Buyers must be brave, but equities represent strong value

History suggests long-term returns from buying equities at these valuations will pay off.

By Philip Coggan | Published Jun 25, 2012 | Investments | comments

The world economy seems to be slowing.

The “canary in the coalmine” is commodity prices, with the S&P GSCI index down 16 per cent from its level of a year ago. Brent crude is back below $100 a barrel.

The sluggish state of the European economy is well known. The US economy is not showing the strength it was displaying during the winter, which may have been caused by unusually mild weather. The big surprise has been the slowdown in commodity imports by China, although there was a bit of a rebound in May. The Chinese have cut interest rates for the first time in several years, a sign that the authorities are concerned ahead of the leadership switchover at the end of the year.
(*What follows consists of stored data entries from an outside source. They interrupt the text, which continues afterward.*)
CrB2O4F (P32)

The starting structure is that of BiB2O4F (P32), with Bi replaced by Cr.

VASP relaxed the atoms and the lattice in PBE+U, with PBE PAW potentials (B, O, F, Cr_pv), a 520 eV cutoff, Gaussian smearing of 0.05 eV, U = 3.7 eV on Cr d and 4×4×4 k-points along the computed cell's own vectors. r2SCAN was run once at that geometry, with no U, from the same starting spins. Its potential for Cr has the 3p shell in the core. The spins are collinear and spin–orbit coupling is left out, so no moment has an orbital part. An atom's moment is the part within a sphere round it, so the atoms' moments needn't add up to the cell's. In a test, such moments on V to Ni lay typically 0.2 to 0.4 μB from measured ordered moments. In a test, a search of spin orders like the one below ended with antiparallel spins for three in four known antiferromagnets, and with parallel ones for seven in eight ferromagnets.

Computing times, on virtual CPUs of a shared server
Method | k-points | Work | Runs | Total CPU time
PBE+U (VASP) | 4×4×4 | 1 cell of 24 atoms, relaxed | 5 | 3.8 h
r2SCAN (VASP) | 4×4×4 | 1 cell of 24 atoms, fixed geometry | 1 | 1.9 h
A total includes any relaxation, mostly from another method's geometry, and further runs for band edges, spin states, other properties or references, whose cells and meshes can differ.

The PBE+U formation energy is against the pure elements, each relaxed by the same method but with no U on Cr. It includes the fitted corrections of Wang et al. (2021) that the Materials Project uses: −0.687 eV for each O, −0.462 eV for each F and −1.999 eV for each Cr. In a test on known compounds, such values lay typically 0.05 eV per atom from measured enthalpies, and over 0.18 in one case of ten. It doesn't show whether the crystal is stable against other compounds.

The crystal is trigonal (P32). Its 24-atom cell in POSCAR format:
CrB2O4F
1.0
6.2295 0 0
-3.1148 5.3949 0
0 0 6.5243
B O F Cr
6 12 3 3
Direct
0.7614 0.3175 0.8081
0.6888 0.9245 0.9946
0.556 0.2386 0.1414
0.2356 0.3112 0.3279
0.6825 0.444 0.4748
0.0755 0.7644 0.6613
0.2956 0.1465 0.2134
0.0257 0.5622 0.8105
0.673 0.2585 0.6037
0.7415 0.4145 0.2704
0.4378 0.4635 0.4772
0.8535 0.1491 0.8801
0.1602 0.9784 0.795
0.5365 0.9743 0.1438
0.8182 0.8398 0.1283
0.8509 0.7044 0.5467
0.5855 0.327 0.9371
0.0216 0.1818 0.4617
0.2104 0.4721 0.1847
0.5279 0.7384 0.8514
0.2616 0.7896 0.5181
0.1764 0.2939 0.7326
0.1175 0.8236 0.066
0.7061 0.8825 0.3993

Spin moments in μB, in the same order of atoms:
PBE+U: 0.00 0.00 0.00 0.00 0.00 0.00 −0.02 −0.04 0.00 −0.01 −0.01 −0.02 −0.05 0.00 0.00 0.02 0.00 −0.01 0.00 0.01 −0.01 3.00 3.00 −2.98
r2SCAN: 0.00 0.00 0.00 0.00 0.00 0.01 0.00 −0.02 0.00 0.00 −0.01 0.00 −0.02 0.00 0.00 0.00 0.00 0.00 0.00 0.01 −0.01 2.92 2.92 −2.90

Property | Method and value
Net spin moment of the 24-atom cell | PBE+U gives 3.00 μB, r2SCAN gives 3.00 μB
Formation energy | PBE+U gives −2.575 eV/atom
Volume | PBE+U gives 9.14 Å³ per atom

In PBE+U the state given has antiparallel spins that don't cancel, and a gap at the computed k-points. Its spins started with sizes of 4 μB on Cr. The crystal was first relaxed from a start with parallel spins, and one other pattern of signs was then tried at that geometry. That lay 2 meV per atom of Cr below the first state, so it was relaxed in its turn and is the one given. The first had parallel spins, with a net moment of 9.00 μB for this cell. So small a difference leaves the true order open. The relaxation kept the symmetry of the atoms and their starting spins. Any distortions of under 0.02 Å were then averaged out.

The “canary in the coalmine” is commodity prices, with the S&P GSCI index down 16 per cent from its level of a year ago

Lower prices should, by themselves, act as a bit of a cushion for consumers. They are already showing up in the form of better inflation numbers. The US headline rate is down to 1.7 per cent, and UK input producer prices – what businesses pay for supplies – are flat year-on-year.

But it seems highly likely that governments and central banks will take more action. In the UK, chancellor George Osborne and Bank of England governor Mervyn King have unveiled plans for credit easing, lending money to banks which will be lent on to the corporate sector. If Greece does exit the euro, the European Central Bank seems likely to open the monetary pumps in order to limit the damage. The Federal Reserve has made it clear that it will act again if the US economy slips further.

For equity investors, the prospect of further monetary action provides a potential measure of comfort. Interest rates will stay at rock bottom levels for the foreseeable future. And, outside the European periphery, it seems likely that long-term bond yields will also be very low – yields on two-year German bunds have at times been zero. As a long-term bets, these look pretty terrible deals. It is only fear of a eurozone collapse that is generating willing bond buyers. Eventually, those investors will go in search of higher returns and when they do equities, along with corporate bonds and property, will be the beneficiaries.

In the short term, the news from the corporate sector is unlikely to be that great. Société Générale strategist Andrew Lapthorne calculates that, in the US, earnings upgrades have fallen from 58 per cent of all estimate changes to just 44 per cent in the last month. There is a risk that companies will batten down the hatches, decide against making new investments or ordering extra supplies until the outlook becomes clear. Such caution often turns out to be self-fulfilling.